Total internal reflection

Total internal reflection (TIR) is the optical phenomenon when waves travelling in one medium strike at sufficiently oblique incident angle (called the critical angle) against the boundary with another medium of lower refractive index, instead of transmitting into the second ("external") medium at a refracted angle, the waves all get reflected back into the first ("internal") medium. An example would be the water surface (the boundary between water and air) in a fish tank, which when viewed obliquely from below often reflects the underwater scenery like a mirror with no loss of brightness (Fig.  1).
TIR not only occurs with electromagnetic waves such as light and microwaves, but also with other types of waves, including sound and water waves. In the case of a narrow train of waves, such as a laser beam (Fig. 2), the reflection tends to be described in terms of "rays" rather than waves; in a medium whose properties are independent of direction, such as air, water or glass, the "rays" are perpendicular to the associated wavefronts.

Refraction is generally accompanied by small amount of partial reflection. When waves are refracted from a medium of lower propagation speed (higher refractive index) to one of higher speed (e.g., from water to air), the angle of refraction (between the outgoing ray and the surface normal) is greater than the angle of incidence (between the incoming ray and the normal). As the angle of incidence approaches the critical angle, the angle of refraction approaches 90°, at which the refracted ray becomes parallel to the boundary surface. As the angle of incidence increases beyond the critical angle, the conditions of refraction can no longer be satisfied, so there is no refracted ray, and the partial reflection becomes total. For visible light, the critical angle is about 49° for incidence at the water-to-air boundary, and about 42° for incidence at the common glass-to-air boundary.

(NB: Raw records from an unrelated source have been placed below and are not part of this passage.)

Calculated properties

According to HSE06, Zn6RhY2(11-20) (No. 164) (8.4 Å film) has a work function of 4.07 eV. When Co (P63/mmc) is measured, the work function is 5.2 eV (single crystal, (0001) face, angle-resolved photoemission). According to PBEsol, Co(0001) (No. 191) (4.0 Å film) has a work function of 4.96 eV.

RPBE run on 2-atom Ti cluster on bare NiSi(010), in the setting Pnma, whose b is the shortest axis, best structure found, including reacted configurations (remark: the same calculation in r2SCAN+rVV10 missed its lab check; may include a change of the surface itself; it reacts with the surface, and a lower structure may well be missing; the thin slab distorts; the surface is metastable, as it has a lower form) finished: energy gain per atom on clustering of isolated adatoms (positive if clustering is favourable) = 0.11 eV, energy per atom relative to the bulk metal = -0.62 eV, E_bind per atom, free-atom reference (positive = stable) = 5.43 eV
transition-state theory on HSE06-D3(BJ)//r2SCAN+rVV10 run on amorphous WO3 with 4.1 OH per nm² (a model of tungsten's native oxide), reaction Ru(EtCp)2 → C14H17Ru* + H* (by C-H scission; Ru(EtCp)2 = bis(ethylcyclopentadienyl)ruthenium), 1.46 nm² cell, gas at 10 Pa (remark: r2SCAN+rVV10 missed its lab check on sticking probabilities; a higher saddle may lie on the way; an unconfirmed saddle; an upper limit; one patch of a glass that a learned potential made; with estimated vibrations) finished: decadic logarithm of the rate coefficient in s⁻¹ for reaction out of the adsorbed state at 250 °C = -3.6
r2SCAN+rVV10 run on P21/c HfO₂ with 6.25% of the cations replaced by Lu, charge-balanced by O vacancies at 1.56% site concentration, 0 GPa, Hf₃₀Lu₂O₆₃ quasirandom supercell, single configuration (remark: not checked against measurements) finished: tr(ε_∞)/3 = 4.52
HSE06//r2SCAN+rVV10 run on Si0.5Ge0.5(100)-(2×1), with one H on each dimer atom, after adsorbing 1.6 HCl per nm², reaction HCl(g) → HCl(surface, split or whole), 1.23 nm² cell (remark: r2SCAN+rVV10 missed its lab check on metals; a rebuilt layer, which a real surface needn't reach; one random arrangement of the alloy) finished: average reaction energy from zero to this coverage = -0.68 eV, mean energy of reaction for raising the coverage from 0.8 per nm² to this value = -0.66 eV
TASK on r2SCAN+rVV10 geometries run on orthorhombic (Pca2_1) Hf₀.₅Zr₀.₅O₂(111) ferroelectric capacitor with Ru(0001) electrodes at zero bias, 6 cation planes thick, ordered alloy, hcp Ru strained to fit the film, abrupt single-domain model, polarization counted from cubic fluorite, with 1/2 O removed and 1/2 F added for each outermost cation at its top interface (remark: not checked against measurements) finished: Φ_Bn(P↑) − Φ_Bn(P↓), averaged over both interfaces = 0.02 eV
r²SCAN run on MgO (magnesium oxide), H at an interstitial site complexed with H at an interstitial site (Hᵢ–Hᵢ), charge 0, C3v symmetry, local vibrational mode: the 3rd highest of 4, mainly a rattling of the whole H2 molecule, 2-fold degenerate (remark: the structure may be metastable in r2SCAN; the structure changed as it relaxed) finished: kinetic energy distribution (KED) fraction for one of the two H atoms in the defect = 0.72, mode kinetic energy fraction on the second of the defect's two H atoms = 0.19
HSE06 ΔSCF on r2SCAN+rVV10 geometries run on β-Si3N4(0001) with 6.0 NH2 and 6.0 NH per nm², Si atom (in C5H15N2Si; bonded to 2 N and C, and to N of the surface) of the adsorbed product of the step N-H* + SiMe2(NMe2)2 → N-SiMe(NMe2)2* + CH4, coverage 0.67 per nm² (remark: its lab check passed, but had no case like this; the product may have lower forms) finished: E_B(Si 2p3/2) (adsorbate-free surface E_vac = 0, calibrated to one experimental line) = 105.04 eV, Si 2p3/2 CLS relative to the substrate component = 0.37 eV
r2SCAN-D4//ωB97X-D3(BJ) run on the gas-phase dissociative ionization e⁻ + Zr(NH2)2(NMe2) → Zr(NH2)2 + NMe2⁺ + 2 e⁻ (remark: not checked against measurements; a ground state's spin is unsure; the ion is taken intact, though it has a lower isomer) finished: reaction threshold energy from thermochemistry at 0 K = 12.50 eV
r2SCAN + Boltzmann transport run on ScGe [Cmcm] (remark: this method missed its lab check) finished: ρ_a(673 K), phonon-limited = 146 uOhm cm, b-axis phonon-limited resistivity at 673 K = 79.1 uOhm cm, c-axis phonon-limited resistivity at 673 K = 26.2 uOhm cm, directionally averaged electron-phonon resistivity at 673 K = 52.1 uOhm cm
r²SCAN run on InGaZnO₄ in the amorphous phase, Zn atom (bonded to 4 O; 2.91 Å from the defect) at interstitial H (charge -1; as H on metal; nearest metals Ga at 1.6 Å, Ga at 2.6 Å, In at 2.7 Å, Zn at 2.9 Å and Ga at 3.0 Å) (remark: not checked against measurements; a learned potential made the glass; usually not the lowest form at this charge; without the cell's charged background, about 0.2 eV higher per unit of positive charge; with the core hole its sign may differ) finished: Zn 1s XPS binding energy shift (initial-state approximation) referenced to the mean of all Zn sites in the defect-free film = 0.05 eV, initial-state Zn 1s core-level shift (CLS) from the same atom's binding energy in the pristine structure = 0.00 eV
r2SCAN-D4//ωB97X-D3(BJ) run on the gas-phase dissociative electron attachment e⁻ + SnF2(OH) → SnF2 + OH⁻ (remark: not checked against measurements) finished: reaction threshold energy from thermochemistry at 0 K = 0.10 eV
harmonic transition-state theory on RPBE//rev-vdW-DF2 run on elementary step CHNH₂* → CNH₂* + H* at the Hf/N-terminated (100) surface of HfN (remark: the program warned about an electronic state) finished: log10 of the forward rate constant in s⁻¹ at 200 °C = -0.4, log10 of the forward rate constant in s⁻¹ at 300 °C = 1.9, log10 of the forward rate constant in s⁻¹ at 400 °C = 3.6, log10 k_b (s⁻¹ per site, unit coverages) at 300 °C = 5.0
RPBE//rev-vdW-DF2 run on splitting of surface-bound HBr into adsorbed bromine and hydrogen atoms on Al-terminated Al₃Ta(110) (remark: not checked against measurements) finished: surface reaction energy ΔE, each adsorbate in its own cell = -1.27 eV
LC-ωPBE-D3(BJ)/SMD//B3LYP-D4 run on the aqueous cleavage of the Si-O bond of Si(OH)3-OSiH3 (a cluster model of SiO2) by F⁻, 2 further explicit waters, etchant at 1 mol/L, associative path (remark: this method missed its lab check) finished: overall free-energy barrier ΔG‡ (25 °C, largest climb from the reactants or any earlier minimum) = 51.3 kJ/mol, base-10 logarithm of the per-bond Eyring rate in s⁻¹ at 25 °C and an etchant concentration of 1 mol L⁻¹ = 3.8
r²SCAN run on α-quartz SiO₂ [P3₂21], Al substituting for Si (Al_{Si}), M_tot = 1 μ_B at q = 0, M_tot = 0 μ_B at q = -1 (remark: from an extrapolated curve; such barriers missed their lab check, and real ones can be far lower) finished: classical barrier for hole capture at charge state -1 (configuration-coordinate diagram) = 0.05 eV, Marcus activation energy for hole capture by the defect in charge state -1 = 0.03 eV
r²SCAN run on charge-compensated Gd/Ce co-doped polar orthorhombic Hf₀.₅Zr₀.₅O₂ (Pca2_1) with Gd on 6.25% and Ce on 3.12% of cation sites and vacancies on 1.56% of O sites, zero stress, single Zr₁₅Hf₁₄Gd₂CeO₆₃ SQS cell, homogeneous polarization switching with polar and spacer layers interchanged (remark: not checked against measurements) finished: polarization reversal barrier = 44.1 meV per formula unit, relative energy of the reversed state (initial state = 0, dopants not redistributed) = 21.3 meV per formula unit, ½ΔP on switching, c-axis component = 43.9 μC/cm²
GGA-PBEsol run on interstitial N at the Σ5 (310)[001] symmetric tilt grain boundary in CsCl-type NiAl, 1.29 solute atoms per nm² (remark: not checked against measurements) finished: segregation energy at the most favorable site relative to the corresponding bulk NiAl site, negative if segregating = -1.24 eV
harmonic transition-state theory on RPBE//rev-vdW-DF2 run on formation of adsorbed CH₄ from Ti(CH₃)* and H*, leaving Ti*, on N/Ti-terminated TiN(100) (remark: the saddle is only one stage's, and another may be higher; a lower minimum lies just before the saddle; DFT didn't follow the whole path) finished: log10(k_f/s⁻¹) at 200 °C, per site at unit coverages = 12.5, log10(k_f/s⁻¹) at 300 °C, per site at unit coverages = 12.7, log10(k_f/s⁻¹) at 400 °C, per site at unit coverages = 12.8
ωB97M-V//ωB97X-D3(BJ) run on the gas-phase dissociative electron attachment e⁻ + SO2F → SO2⁻ + F (remark: not checked against measurements) finished: reaction threshold energy from thermochemistry at 0 K = 0.62 eV
r2SCAN + SOC + Boltzmann transport with a constant mean free path run on intermetallic HfGa [Pbcm], r2SCAN-relaxed structure, c < b < a (remark: not checked against measurements) finished: orbital magnetoresistance with the field perpendicular to the current (three-axis average, field × mean free path = 100 T nm) = 2.8 %, orbital magnetoresistance with the field perpendicular to the current (three-axis average, field × mean free path = 1000 T nm) = 66 %, longitudinal Lorentz-force magnetoresistance Δρ/ρ_0 (three-axis mean, B × mean free path = 100 T nm) = 0.97 %, longitudinal Lorentz-force magnetoresistance Δρ/ρ_0 (three-axis mean, B × mean free path = 1000 T nm) = 14 %
HISS run on AlN (aluminum nitride), Zn substituting for Al (Zn_{Al}), M_tot = 1 μ_B at q = 0, M_tot = 0 μ_B at q = -1 (remark: such values missed their lab check) finished: PL band width W(0 K) for electron capture by the 0 state = 0.55 eV
harmonic transition-state theory on RPBE//rev-vdW-DF2 run on CH₂C(C)CH₂(ads) → CH₂CC(ads) + CH₂(ads) on RuAl(100) with Al termination finished: log10 of the forward rate constant in s⁻¹ at 200 °C = -9.4, log10 of the forward rate constant in s⁻¹ at 300 °C = -5.4, log10 of the forward rate constant in s⁻¹ at 400 °C = -2.5, log10 k_b (s⁻¹ per site, unit coverages) at 300 °C = 2.6
transition-state theory on optB88-vdW//r2SCAN+rVV10 run on OH-terminated amorphous HfO₂ (6.7 OH nm⁻²), reaction O-H* + Hf(NMe2)4 → O-Hf(NMe2)3* + HNMe2 (Hf(NMe2)4 = tetrakis(dimethylamido)hafnium) at a full inhibitor layer of ethanethiol (bound by EtSH + OH* → C2H5S* + H2O; 3.3 per nm²), 1.19 nm² surface unit cell, gas-phase pressure of 10 Pa (remark: not checked against measurements; from a constrained structure, not a true saddle; one patch of a glass that a learned potential made; with estimated vibrations) finished: Arrhenius activation energy of the surface reaction starting from the adsorbed state at 250 °C = 1.01 eV, decadic logarithm of the rate coefficient in s⁻¹ for reaction out of the adsorbed state at 250 °C = 5.8, log10(k_rev/s⁻¹) at 250 °C = 5.7, log10 γ (γ = reaction probability per collision) at 250 °C = -11.1
r2SCAN+rVV10//rev-vdW-DF2 run on reaction 3 Rh(C2H4)2Cp(g) + 2 Si2H6(g) → Rh3Si4(s) + 3 CpH(g) + 6 C2H4(g) + 9/2 H2(g) (remark: this method missed its lab check, putting depositions too far uphill) finished: ΔE_elec of reaction = -4.70 eV, free energy change of the reaction at 200 °C, 1 bar of each gas = -10.34 eV, free energy change of the reaction at 300 °C, 1 bar of each gas = -11.44 eV, free energy change of the reaction at 400 °C, 1 bar of each gas = -12.53 eV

Details of the mechanism of TIR give rise to more subtle phenomena. While total reflection, by definition, involves no continuing flow of power across the interface between the two media, the external medium carries a so-called evanescent wave, which travels along the interface with an amplitude that falls off exponentially with distance from the interface. The "total" reflection is indeed total if the external medium is lossless (perfectly transparent), continuous, and of infinite extent, but can be conspicuously less than total if the evanescent wave is absorbed by a lossy external medium ("attenuated total reflectance"), or diverted by the outer boundary of the external medium or by objects embedded in that medium ("frustrated" TIR). Unlike partial reflection between transparent media, total internal reflection is accompanied by a non-trivial phase shift (not just zero or 180°) for each component of polarization (perpendicular or parallel to the plane of incidence), and the shifts vary with the angle of incidence. The explanation of this effect by Augustin-Jean Fresnel, in 1823, added to the evidence in favor of the wave theory of light.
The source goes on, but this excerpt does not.